The opposite of a bloom filter

by Anilm3on 10/7/2017, 10:27 AMwith 25 comments

by pents90on 10/7/2017, 7:20 PM

I would argue that the opposite of a bloom filter doesn't really exist, at least not in a satisfying way. A bloom filter's size is dependent only on the desired false positive rate, whereas its opposite must be dependent on the size of the data. (And don't be fooled by data that can be represented by a primary key, that's not as general as a bloom filter.) I tried, with limited success, to explain my point of view in this answer on StackExchange: https://cstheory.stackexchange.com/questions/6596/a-probabil...

by DenisMon 10/7/2017, 8:03 PM

TLDR: a cache with LRU eviction, but only storing the keys, not the values.

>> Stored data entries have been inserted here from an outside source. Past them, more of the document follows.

compound	symmetry	case	theory	remark	result
H2FePO5	C2/c	N substituting for O (next to 2 H), 5% N	TASK	not the ground state	net spin moment of the cell 19 μB; largest spin moment on one atom 4.306 μB
Zr2ZnN(100) surface	Cmcm	t_film = 6.5 Å	PET-OMAD-S (machine-learned potential)	doubtful: the cells may differ in a second way, such as a distortion that only some of them made, so their differences needn't come from the stated change	surface energy 2.14 J/m2
LaYAuSi3	Fmmm	-	WC	-	density of states within about 0.4 eV of the Fermi level 0.351 states/eV per atom
CrMnPd6	P4/mmm	Co_Cr, 1 out of 4	PBEsol	-	density of states within about 0.4 eV of the Fermi level 1.181 states/eV per atom; spin polarisation near the Fermi level 20.62 %; net spin moment of the cell 28.64 μB; largest spin moment on one atom 3.929 μB
Hf4Rh3Zn	I4/mmm	(100) surface, 9.2 Å film	r2SCAN	-	density of states within about 0.2 eV of the Fermi level 0.581 states/eV per atom
NbSe2Cl2	P-1	Mo_Nb, 1 out of 6	r2SCAN+D3(BJ)	doubtful: the cells may differ in a second way, such as a distortion that only some of them made, so their differences needn't come from the stated change	mean distance from the doped site to its 9 nearest neighbours 2.674 Å
Ga3AlN2As2	Pm	V_N^{0} (next to 2 Al and 2 Ga), calculated in a cell of 32 atoms	HSE06	-	density of states within about 0.4 eV of the Fermi level 0.108 states/eV per atom
Ba4PbSeI2	P2/m	Cl substituting for I (site 1 of 2), 1 in 8	mBEEF	-	calculated gap between filled and empty levels 0.053 eV
barium hexafluoridorhodate(IV)	R-3m	O_F, x_O = 5.56%	AM05	-	density of states within about 0.4 eV of the Fermi level 0.544 states/eV per atom; spin polarisation near the Fermi level -37.47 %; net spin moment of the cell 3.999 μB; largest spin moment on one atom 0.914 μB
SiBiTe3	R-3	-	HSE06+D3	-	volume 33.7 Å³/atom
Fr4RbBr5	Immm	-	HISS	-	calculated smallest direct gap 5.458 eV
SrSnGeO5	C2/c	In_Ge, 1 out of 4	r2SCAN+rVV10	-	substitution energy 3.56 eV
InGa3Sb4	Pm-3m	-	LAK	-	density of states within about 0.4 eV of the Fermi level 0.521 states/eV per atom
In5PAs3Sb	Imm2	-	PBEsol	-	shear modulus (Hill average) 25.42 GPa; Young's modulus (Hill average) 65.98 GPa; Poisson's ratio (Hill average) 0.298; Vickers hardness (empirical estimate) 3.839 GPa; longitudinal speed of sound in a polycrystal 4.013 km/s; transverse speed of sound in a polycrystal 2.153 km/s
CaLa2Si2	P4/mbm	B_i^{0}, calculated in a cell of 30 atoms	LDA	-	density of states within about 0.4 eV of the Fermi level 0.524 states/eV per atom
platinum dialuminide	-	(311) thin film, ~7 Å thick, outermost Al replaced by In	PBEsol	-	mean distance to the nearest neighbour 2.509 Å; height between the outermost atoms 6.732 Å; distance from a replaced site to the nearest atom of the rest of the film 2.661 Å
SiSbSe3	-	Se_Si^{0} in a sheet, calculated in a cell of 30 atoms	LDA	-	calculated widest gap near the Fermi level 0.898 eV; calculated gap between filled and empty levels 0.898 eV
ScZr8	P6/mmm	-	r2SCAN	-	density of states within about 0.2 eV of the Fermi level 0.583 states/eV per atom
BaCuCrTe3	P21/m	-	MS-PBEl	-	largest spin moment on one atom 3.229 μB
Ir5Rh4(001) surface	Immm	t_film = 17.1 Å	PBEsol	-	work function 5.51 eV
ScMnAsO	P4/nmm	Sc_i^{0}, calculated in a cell of 32 atoms	PBEsol+DMFT	-	largest lasting moment of a d shell in the paramagnet 3.103 μB; largest instantaneous moment of a d shell 3.361 μB
FePtPd2Ni4	Pmmm	Au_Ni (next to 4 Ni, 4 Pd and 4 Pt), 1 out of 16	TM	-	density of states within about 0.4 eV of the Fermi level 1.021 states/eV per atom; spin polarisation near the Fermi level -49.29 %; net spin moment of the cell 26.33 μB; largest spin moment on one atom 3.054 μB
Ga4Al2P3Sb3	Pm	V_Sb^{0} (next to 1 Al and 3 Ga), calculated in a cell of 24 atoms	LDA	doubtful	net spin moment of the cell 0.237 μB; largest spin moment on one atom 0.030 μB
HfZr2TaN4	P-6m2	neutral Zr-on-Hf antisite, 32-atom cell	HSEsol	-	density of states within about 0.4 eV of the Fermi level 0.271 states/eV per atom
At the DFT-HSE06 level, a Ga dangling bond (backed by three As) with added Cl near the interface of Al2O3 on In0.5Ga0.5As(110) (d = 0.8 Å from interface 2 into In₀.₅Ga₀.₅As, lower In₀.₅Ga₀.₅As(110)/Al₂O₃ interface) (remark: one site in one model; shallow levels aren't counted; a lower structure may be missing; the passivant also bonds to other atoms; includes a wider rearrangement of the stack) shows a sole stable charge state within the In₀.₅Ga₀.₅As band gap of 0.00 e.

by ww520on 10/7/2017, 5:19 PM

"A Bloom filter is a data structure that may report it contains an item that it does not (a false positive), but is guaranteed to report correctly if it contains the item (“no false negatives”)."

I'm afraid that is not how it works. A Bloom filter can tell whether an item may be in the set (false positive) but can definitely tell an item is NOT in the set (no false negative).

by ahazred8taon 10/7/2017, 5:58 PM

"It's a cache." The use case is deduplication in an event-stream environment. This calls for exact matching without hash collisions.

by supermatton 10/7/2017, 10:08 PM

Low memory version:

`return false;`